Finance Minister Samir Radwan said on Monday that Egypt had agreed in principle on a $3 billion, 12-month IMF loan. He also indicated the IMF had softened its usually strict terms.
“We have the usual metrics with benchmarks. You have to reduce the deficit by such and such time. This should not exceed that,” he told Reuters, saying the deal would not have conditions “of the traditional kind” but did not give details.
Easier terms will help the government in the short term to meet the inflated economic expectations of Egyptians, who expect their lives to be transformed swiftly after their uprising.
“Plenty of external funding is good news, but whether that will come with strings attached remains uncertain. We see Egypt’s capacity to implement a successful austerity program limited for now,” said BofA Merrill Lynch Global Research.
Qatar has come up with the biggest package, offering $5-10 billion that could include taking a stake in a new $9 billion port near the northern entrance to the Suez Canal. But that kind of project will take longer to be felt.
Apart from the Saudi and IMF funding, “the rest is kind of medium-term impact”, said John Sfakianakis, chief economist at Banque Saudi Fransi in Riyadh.
“That is OK, but we have to look at the conditions attached to the Saudi and IMF money as they’re not going to lend without strings attached.”
The balance of payments gap is set to more than triple to over $10 billion in the fiscal year to June and even if aid starts flowing next month, the overall balance of foreign fund flows is likely to stay negative until September.
At that point, elections will signal what kind of government will emerge to replace the military rulers now at the helm.
A leading contender in the September polls will be the previously banned Islamist movement the Muslim Brotherhood, which for investors in Egypt would be a leap into the unknown.
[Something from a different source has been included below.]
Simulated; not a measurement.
{"formula": "TbInO3", "space_group": "P6_3cm", "property": "the band gap in LAK, TASK, mTASK or HLE17, semilocal stand-ins for a hybrid", "method": {"name": "a meta-GGA made for gaps, starting from the crystal as relaxed in r²SCAN", "program": "VASP 6.6.1", "settings": {"functional": "mTASK"}, "run_in": "mTASK", "in_general": "Each meta-GGA is self-consistent on the ground state's structure and magnetic order, without spin–orbit coupling. Against measured gaps, our mean signed errors for s–p semiconductors and for insulators over 4.5 eV were: TASK +0.1 and −0.5 eV, mTASK +0.4 and +0.5, LAK −0.2 and −2.4, HLE17 −0.3 and −1.7, and r²SCAN −0.6 and −2.5. All were low for oxides with empty d shells, and TASK averaged −0.7 in oxides and fluorides. VASP gives the levels, and our own scripts find the band edges. Any check in GPAW calls Libxc through a wrapper of our own for LAK and HLE17, and makes some of its PAW files afresh.", "caveats": ["Our PAW files hold the 4f electrons of Tb in the core, as those of a trivalent ion, so its 4f moments and levels are left out unless a method treats that shell by name."]}, "structure": {"cell": {"a": 6.312, "c": 12.279}, "sites": [["Tb", "2a", 0, 0, 0], ["Tb", "4b", "1/3", "2/3", 0.0374], ["In", "6c", 0.3335, 0, 0.2712], ["O", "2a", 0, 0, 0.3027], ["O", "4b", "1/3", "2/3", 0.2429], ["O", "6c", 0.3053, 0, 0.1004], ["O", "6c", 0.3626, 0, 0.4402]], "relaxed_in": "r²SCAN", "starting_structure": "a measured one from the Crystallography Open Database"}, "values": {"band_gap_in_mTASK_in_eV": 3.76, "excess_of_the_least_direct_gap_over_the_band_gap_in_mTASK_in_eV": 0.26}, "notes_on_the_results": {"notes": ["Band gap in mTASK, by VASP, on the structure that r²SCAN gave: 3.76 eV, indirect, from a point near k = (0.38, 0, 0) to Γ. The least direct gap is 4.01 eV, at Γ. Here k is in the reciprocal axes of the conventional cell.", "Band gap in r²SCAN itself, by our DFT code in the ground state: 2.59 eV, indirect, from a point near k = (0.38, 0, 0) to Γ."]}, "run_times": {"this_calculation": ["VASP, mTASK ground state and band-edge search (30 atoms, 32 k-points): 32 min on 16 vCPUs (Intel Xeon)."]}}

“It is conceivable that the MB gains the largest bloc in upcoming parliamentary elections,” said BofA Merrill Lynch. “Little is known on its economic agenda.”
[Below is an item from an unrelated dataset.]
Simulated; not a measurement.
{"formula": "Cu2GaAlTe4", "space_group": "I-42m", "property": "band gap under pressure", "method": {"name": "r²SCAN+rVV10, from cells of slightly less and more volume with the shape and atoms relaxed, at 0 K", "program": "dft", "known_error": "In our tests of r²SCAN on nine mostly stiff crystals without moments, the gap's dE/d ln V was on average 1.0 eV from the measured one and its dE/dP 7 meV per GPa, though a soft crystal's error per GPa can be many times that."}, "notes": ["The slopes leave out spin–orbit coupling, which can change them.", "The remaining notes are on the crystal's structure and ground state.", "r²SCAN+rVV10 puts Cu's and Ag's filled d levels too high, so such a compound's gap is typically 0.6 to 1.1 eV too narrow, and can close.", "With spin–orbit coupling a gap in r²SCAN+rVV10 is usually too narrow, so it needn't be nearer the real one than the gap without."], "values": {"gap_slope_with_pressure_meV_per_GPa": 40.7, "gap_slope_with_log_volume_eV": -2.39, "least_direct_gap_slope_with_log_volume_eV": -3.54, "hydrostatic_bulk_modulus_GPa": 58.7}, "structure": {"cell": {"a": 5.981, "c": 12.055}, "sites": [["Cu", "4d", 0, 0.5, 0.25], ["Ga", "2a", 0, 0, 0], ["Al", "2b", 0, 0, 0.5], ["Te", "8i", 0.2496, 0.2496, 0.3683]], "relaxed_in": "r²SCAN+rVV10", "starting_structure": "a calculated one from the Alexandria database"}, "ground_state": {"method": "r²SCAN+rVV10", "program": "dft", "energy_above_hull_meV_per_atom": 9, "band_gap_eV": 0.52, "band_gap_with_spin_orbit_eV": 0.36, "magnetic_order": "none"}, "notes_on_the_results": {"notes": ["With 2% less and more volume (steps of 0.02 in ln V), and the shape and atoms relaxed, the pressure changes by +1.23 and −1.12 GPa, which is a bulk modulus of 58.7 GPa. Each 1% of volume changes a by 0.34% and c by 0.32%.", "The r²SCAN+rVV10 gap changes by +48 meV when squeezed and by −47 meV when stretched, so dE/d ln V is −2.39 eV and dE/dP is 40.7 meV per GPa.", "The least direct gap changes by +70 meV when squeezed and by −72 meV when stretched, so its dE/d ln V is −3.54 eV and its dE/dP is 60.3 meV per GPa."]}, "run_times": {"this_property": ["r²SCAN+rVV10 relaxation in a fixed cell, 5 runs (8 atoms, 200 k-points): from 6 s (1 step) to 12 s (3 steps) on 16 vCPUs (AMD EPYC), summing to 44 s.", "r²SCAN+rVV10 single point with band energies, 3 runs (8 atoms): from 17 s (5×5×5 k-mesh, bands at 31 k-points) to 30 s (147 k-points, bands at 37 k-points) on 4 vCPUs (AMD EPYC), summing to 66 s.", "Together these used 16 vCPU-minutes."]}}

Many Egyptians question whether it will prove pragmatic on policy making, working with other forces as it has promised, or seek to impose a more stringent ideology, such as banning alcohol, which could turn off Western and other tourists.
“If we get an election result that investors like and puts Egypt on the road towards economic recovery and we see consumption picking up and investment picking up, that will be the trigger” for foreign investors to return, said Martins at HSBC. “We also need a result that doesn’t inspire further protests.”
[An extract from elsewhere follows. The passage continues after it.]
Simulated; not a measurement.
{"formula": "Sr6AlMo3O14", "space_group": "C2", "property": "band gap", "method": {"name": "HSE06, without phonons or spin–orbit coupling", "program": "dft", "known_error": "In our one test on a magnet of a 4d or 5d metal HSE06's gap was about 2 eV wider than the measured one, and in 44 magnetic insulators of 3d metals it missed by 0.7 eV on average."}, "notes": ["Those differ slightly, which adds to the error of any difference between the runs, and can by itself fail a check.", "An atomic sphere holds only a third to three quarters of a 4d or 5d ion's spin.", "The remaining notes are on the crystal's structure and ground state.", "The gap in r²SCAN+U may be too narrow, but a U on Mo or W can also open a gap in a crystal that is really a metal.", "r²SCAN+U can choose the wrong magnetic order, or give one to a crystal that really has none.", "With a U, an order of the d orbitals can distort a crystal far more than it really does."], "caution": "Some of these results are doubtful; see the notes after them.", "structure": {"cell": {"a": 5.559, "b": 20.547, "c": 5.56, "beta": 90.8}, "sites": [["Sr", "2a", 0, 0, 0], ["Sr", "2a", 0, 0.176, 0], ["Sr", "2a", 0, 0.3741, 0], ["Sr", "2b", 0, 0.5006, 0.5], ["Sr", "2b", 0, 0.6764, 0.5], ["Sr", "2b", 0, 0.8695, 0.5], ["Al", "2a", 0, 0.5836, 0], ["Mo", "2a", 0, 0.7769, 0], ["Mo", "2b", 0, 0.0853, 0.5], ["Mo", "2b", 0, 0.2803, 0.5], ["O", "2a", 0, 0.4913, 0], ["O", "2a", 0, 0.6787, 0], ["O", "2a", 0, 0.8782, 0], ["O", "2b", 0, 0.1782, 0.5], ["O", "2b", 0, 0.3815, 0.5], ["O", "2b", 0, 0.9912, 0.5], ["O", "4c", 0.2082, 0.7772, 0.7164], ["O", "4c", 0.2235, 0.2784, 0.795], ["O", "4c", 0.2431, 0.5865, 0.2461], ["O", "4c", 0.2489, 0.586, 0.7561]], "relaxed_in": "r²SCAN+U (U = 2.7 eV on Mo)", "starting_structure": "a guess, made by putting other elements into another crystal's structure, and relaxing or resizing it with learned potentials"}, "values": {"band_gap_eV": 1.27, "gap_type": null, "least_direct_gap_eV": null, "sizes_of_the_largest_moments_within_atomic_spheres_μB": {"Mo": 1.32}}, "ground_state": {"method": "r²SCAN+U", "program": "dft", "energy_above_hull_meV_per_atom": 4, "band_gap_eV": 1.17, "magnetic_order": "antiferromagnetic"}, "notes_on_the_results": {"notes": ["Whether the gap is direct is left open, since the calculated cell, of 48 atoms, is nearly 4 copies of a smaller one, whose bands it folds together.", "HSE06 can hold up moments and open a false gap in a compound of a 4d or 5d metal that is really a metal, as many ruthenates and molybdates are.", "The remaining notes are on the crystal's structure and ground state.", "The crystal's relaxation began in space group Amm2 with 24 atoms in the primitive cell, and didn't keep that symmetry."]}, "run_times": {"this_property": ["HSE06 single point with band energies (48 atoms, 18 k-points, bands at 7 k-points, spin-polarised): 4.2 min on 32 vCPUs (AMD EPYC).", "PBEsol+U single point, 2 runs (48 atoms, 6 k-points, spin-polarised): 31 to 36 s each on 4 vCPUs (AMD EPYC).", "PBEsol+U search for the lowest filling of the orbitals (48 atoms, 6 k-points, spin-polarised, light settings): 4.5 min on 4 vCPUs (AMD EPYC).", "HSE06 single point with band energies (48 atoms, 18 k-points, bands at 7 k-points, spin-polarised): 20 min on 32 vCPUs (AMD EPYC).", "Together these used 13 vCPU-hours."]}}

But there is little sign of respite for now. BofA Merrill Lynch expects further outflows of funds over the summer as the treasury bills foreigners bought before the uprising mature.
“Foreign direct investment and portfolio flows are unlikely to recover until the dust settles on domestic politics, most likely in Q1 2012 at the earliest,” it wrote.
Political fears aside, there is scant evidence of the recovery implied by economist forecasts that see growth doubling to around 4 percent in the fiscal year starting in July.
Tourism plunged 34 percent in the first quarter of 2011, central bank figures show, and March industrial production slumped according to BofA Merrill Lynch. Tourism and manufacturing represent over a third of gross domestic product.
The official unemployment rate jumped to 11.9 percent in the first quarter from 8.9 percent in the fourth quarter of 2010. Inflation was at its highest in a year in April at 12.1 percent.
Neither figure heralds an end to tensions that have flared into sporadic violence, often involving rows between Muslims and Christians who make up 10 percent of Egypt’s 80 million people.
The central bank has been drawing down foreign exchange reserves to counter the drop in inward investment and portfolio inflows. Economists estimate it spent $15 billion supporting the pound since January and few expect that long-held policy of support to stop.
The military-backed interim government has announced plans for a major investment drive but few details have emerged.
“I still don’t see those huge projects, this huge investment programme, announced by Samir Radwan four months ago,” said Sfakianakis.